People often say that I write about race. I do.
Race is a huge part of all of my work and especially in my novels. Canadian publishing, even now, doesn’t reflect the reality of our lives, and the diversity of people we meet on a daily basis is not represented in the books we read. At least, not yet. So, I’ve always felt that it was my responsibility to include characters whose origins are from a multitude of places. Because I can. And we desperately need it.
However, writing about race isn’t what I think about when I sit down to write a story or a poem. Because, after all, the idea of race, in all its earnest and abstract glory, doesn’t sound terribly compelling. Instead, what my writerly obsession has always been focused on is intersection, the points where communities overlap, collide, and love and hate each other.
An example: I first came up with the idea for The Better Mother when I was researching the history of Vancouver’s Chinatown.
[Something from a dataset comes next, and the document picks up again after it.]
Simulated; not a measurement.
{"formula": "CrPt3", "space_group": "Pm-3m", "property": "relaxed structure and ground state", "method": {"name": "optB86b-vdW", "program": "VASP 6.6.1", "in_general": "The crystal is relaxed with density functional theory in VASP, a plane-wave PAW code, using optB86b-vdW, a nonlocal van der Waals functional, with spin. DFT starts from a learned potential's guess (PET-MAD or PET-OMat) where that lies near the starting structure, and from the starting structure too where the guess goes far. A few collinear magnetic orders are tried wherever a moment survives, and the relaxation keeps the starting symmetry unless such an order lowers it. All this is at 0 K, for perfectly ordered crystals, without zero-point energy, spin–orbit coupling or a Hubbard U. VASP gives the energies, forces and stresses, and our own optimiser moves the atoms and the cell, with the stress corrected for the finite cutoff.", "caveats": ["This functional's exchange is a GGA's, which makes a magnetic insulator's gap far too narrow, or closes it. In our test rev-vdW-DF2 gave NiCl₂ 1.0 eV, where HSE06 gave 4.2."]}, "notes": ["This functional's exchange is a GGA's, which makes a magnetic insulator's gap far too narrow, or closes it. In our test rev-vdW-DF2 gave NiCl₂ 1.0 eV, where HSE06 gave 4.2."], "structure": {"cell": {"a": 3.891}, "sites": [["Cr", "1a", 0, 0, 0], ["Pt", "3c", 0, 0.5, 0.5]], "relaxed_in": "optB86b-vdW", "starting_structure": "a measured one from the Crystallography Open Database", "before_relaxation": {"space_group": "Pm-3m", "cell": {"a": 3.873}, "sites": [["Cr", "1a", 0, 0, 0], ["Pt", "3c", 0, 0.5, 0.5]]}}, "values": {"volume_Å3_per_atom": 14.72, "density_g_per_cm3": 17.97, "formation_energy_eV_per_atom": -0.241, "band_gap_eV": 0.0, "magnetic_order": "ferromagnetic", "net_spin_moment_μB_per_formula_unit": 2.7, "largest_atomic_spin_moment_μB": 2.71}, "measured": ["Measured at an unlisted temperature: a = 3.873 Å (Bronger and Klemm, Zeitschrift für anorganische und allgemeine Chemie 319, 58, 1962; COD 1524103). The relaxed volume is 1.4% larger."], "notes_on_the_results": {"notes": ["Relaxed CrPt₃: space group Pm-3m, 4 atoms in the primitive cell, 14.72 Å³ per atom, 17.97 g/cm³", "Neighbours: Cr has 12 Pt at 2.75 Å [cuboctahedron]. Pt has 4 Cr at 2.75 Å and 8 Pt at 2.75 Å [cuboctahedron]. The shortest Cr–Cr distance is 3.89 Å.", "Formation energy: −0.241 eV per atom, from antiferromagnetic bcc Cr (space group Im-3m) and fcc Pt (space group Fm-3m).", "Magnetism: ferromagnetic, with a net moment of 2.70 μB per formula unit (μ₀M = 0.534 T). The moments within atomic spheres, whose radii are about 0.4 of each atom's shortest bond and so grow with it, are Cr 2.71, Pt −0.04 μB.", "This is the lowest state found from six collinear starts. On the structure relaxed from parallel spins, rougher runs with fewer k-points give the states these energies in meV per Cr, by the share of Cr–Cr pairs that are opposed: parallel, 0; 1/6 at 3.89 Å, +36; all at 3.89 Å, +73; 1/3 at 3.89 Å, +145. With each relaxed and with the full k-points, the best other state lies 27 meV per Cr higher. The list leaves out further states, from +167 up.", "Band gap (optB86b-vdW): none, so it is a metal. The density of states at the Fermi level, averaged over about 0.1 eV, is 1.30 per eV per atom. Its spin polarisation is 56%, in favour of the majority spin."]}, "run_times": {"this_calculation": ["VASP, optB86b-vdW single point, 9 runs: from 21 s (4 atoms, 5×5×5 k-mesh, spin-polarised, light settings) to 1.8 min (8 atoms, 216 k-points, spin-polarised, light settings) on 16 vCPUs, summing to 8.1 min.", "VASP, optB86b-vdW single point, 2 runs (16 atoms, spin-polarised): 2.5 min (128 k-points, light settings) and 9.2 min (512 k-points) on 32 vCPUs (AMD EPYC).", "The learned potential PET-OMat, finite-difference Hessian to precondition DFT's relaxation, 4 runs: from 7 s (4 atoms) to 9 s (8 atoms) on 4 vCPUs (Intel Xeon), summing to 31 s.", "VASP, optB86b-vdW relaxation, 3 runs (spin-polarised, 3 steps): from 87 s (4 atoms, 500 k-points) to 3.9 min (8 atoms, 6×6×6 k-mesh) on 16 vCPUs, summing to 8.4 min.", "VASP, optB86b-vdW relaxation (16 atoms, 98 k-points, spin-polarised, 4 steps): 11 min on 32 vCPUs (AMD EPYC).", "VASP, optB86b-vdW single point with band energies (4 atoms, 2,048 k-points, bands at 85 k-points, spin-polarised): 59 s on 16 vCPUs (AMD EPYC).", "Together these used 17 vCPU-hours."]}}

I discovered that in the mid-twentieth century, Chinatown was home to a number of burlesque cabarets, something my grandfather and father never discussed with my sisters and me (and probably for good reason). It seemed like a perfect storm of little-known historical facts: a neighbourhood of lonely men who had left their families behind in China, and scantily (but also glamorously) dressed women whose job it was to entertain them. Something must have happened when these two groups met. And I wanted to write about it.
There are, of course, many political and social issues at work in The Better Mother. Race, gender, poverty, the HIV/AIDS crisis, even a smattering of World War Two (as an aside: I always swore I would never write a Canadian war novel, but if you look hard enough, World War Two has appeared in every single one of my novels). But at the core of the book is the friendship between Danny, a gay, Chinese Canadian photographer, and Val, a longtime burlesque dancer, and how that friendship allows them to make sense of the decisions that have shaped their lives. The novel follows their failed love affairs, lost children, and their attempts to make peace with their families. It is these moments of intersection that I love to write about and, I think, that others like to read about.
While race has always been a galvanizing issue for me both personally and politically, I have always been more interested in the human stories that bloom around race. I want to feel things when I read, as most people do. The story and its human characters always come first, and the politics, or the issues that I care most about, always find a way in, even if I don’t realize it.